Former DMRC chief 'Metroman' E Sreedharan. Photograph:( PTI )
Hailing from Kerala, the 88-year-old technocrat said that he wants to do things for the benefit of the state and those can be done by entering politics.
India's Metroman’ Elattuvalapil Sreedharan E Sreedharan on Friday said his main aim of joining Bharatiya Janata Party is to help the party come to power in Kerala and that he will be open to chief ministership.
Known as 'Metroman' as well as for the efficiency in completing big infrastructure projects, Sreedharan said that It has become a fashion to oppose whatever the Modi government is doing.
He strongly supported the new farm laws and asserted that there is no “intolerance” in the country.
He also said any attempt to malign the government before a foreign dispensation or medium can’t be called “freedom of expression” as that would tantamount to “war against the establishment” and this constitutional right has to be controlled if it is misused against our own country.
He also said there is no intolerance in the country. “Where is intolerance? It is all just talk. We have got a very strong judiciary and intolerance cannot function, it is just talking. If their view is not accepted by govt, they say it is intolerance. There is absolutely no intolerance according to me?”
Hailing from Kerala, the 88-year-old technocrat said that he wants to do things for the benefit of the state and those can be done by entering politics. He said his main aim is to help the BJP come to power in Kerala where the assembly polls are due in April-May this year. Sreedharan said that he has known Prime Minister Narendra Modi for several years. When Modi was the Chief Minister of Gujarat, he had worked on various projects in the state.

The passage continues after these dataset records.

First-principles data

NaPSe₃(100) surface (space group No. 2), 11.8 Å film
functional: PBEsol+D3(BJ)
E_vac − E_VBM: 5.50 eV

Pt2Se3Te (space group P21/m), sheet, 1 layer
functional: MS-B86bl
E_vac − E_VBM: 5.12 eV

MgCN₂(010) surface (space group No. 62), 4.9 Å film
functional: PBEsol
E_vac − E_VBM: 5.15 eV

Ca₂PbBr₆, neutral Br vacancy defect (next to 1 Ca and 2 Pb) in a sheet, 27-atom cell
functional: PBEsol
remark: doubtful
E_vac − E_VBM: 4.76 eV

MgCd₂S₃(100) surface (space group No. 36), 18.4 Å film
functional: rVV10
E_vac − E_VBM: 6.39 eV

Hg2Zn3S2Te3 (space group Imm2), (010) surface, 8.5 Å film
functional: AM05
E_vac − E_VBM: 4.75 eV

CdAt₂ (space group No. 166), sheet, 2 layers
functional: r2SCAN+rVV10
E_vac − E_VBM: 6.01 eV

NaCl-type SrS(110) surface, 4.2 Å film
functional: PBEsol
E_vac − E_VBM: 4.62 eV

“I know him (Modi) from very close quarters. He is very upright, corruption-free, committed, very passionate about the country’s interests, very hardworking and very forward-looking,” he added.
In an interview to PTI, he said the debate on nationalism that is happening is unfortunate and that there are “so many petty parties” that are all against the BJP and a combined attack is going on against it for no reason.
“That is why all these things are happening. The government is so forward-looking and dynamic…if they join (support) the (central) government, things will be so different for India and the world. Unfortunately, some of our friends in opposite parties are working against the interests of the country,” he said.
On the ongoing farmer protests against the Centre’s new farm laws, Sreedharan opined that farmers might not have really understood the benefits of these legislations.
When asked whether the protests could be seen as a kind of situation where it is about industry versus farmers, he replied in the negative and said, “It has nothing to do with the industry unless we are dragging industry into it.”
“It is that either farmers have not understood or they don’t want to understand for political reasons. It has become a fashion in this country that whatever the (central) government does, oppose it…. Anything that the government wants to do, there is an opposition, unfortunately,” said Sreedharan, who is better known as the ‘Metroman’ and has been instrumental in developing the Delhi Metro Rail project apart from various other infrastructure projects.
Ruling out the possibility of him acting as a mediator between the central government and the protesting farmers, Sreedharan said the issues have to be sorted out by the government.
“They have to educate the farmers and tell them that it is in their own interest. If this is not done, what is going to happen to them? They (protesting farmers) don’t realise what will happen five years down the line,” he noted.
To a query on whether he is optimistic about a constructive solution to the ongoing protests which have been going on for a few months now, he said the protests are not being dragged on by farmers really but “dragged on by elements opposed to the central government”.
When asked about his views on the debate on freedom of expression, Sreedharan said it is a right in the Constitution but if the freedom of expression is misused against the country, then certainly that has to be controlled.
“If you go to a foreign government or medium and complain about all sorts of things about the government and convince them that the government is wrong, then that is a wrong thing. This is not freedom of expression. This is sort of a war against the establishment, the government. This is how Hitler also started…giving false opinion that this is freedom of expression and misled people,” he said.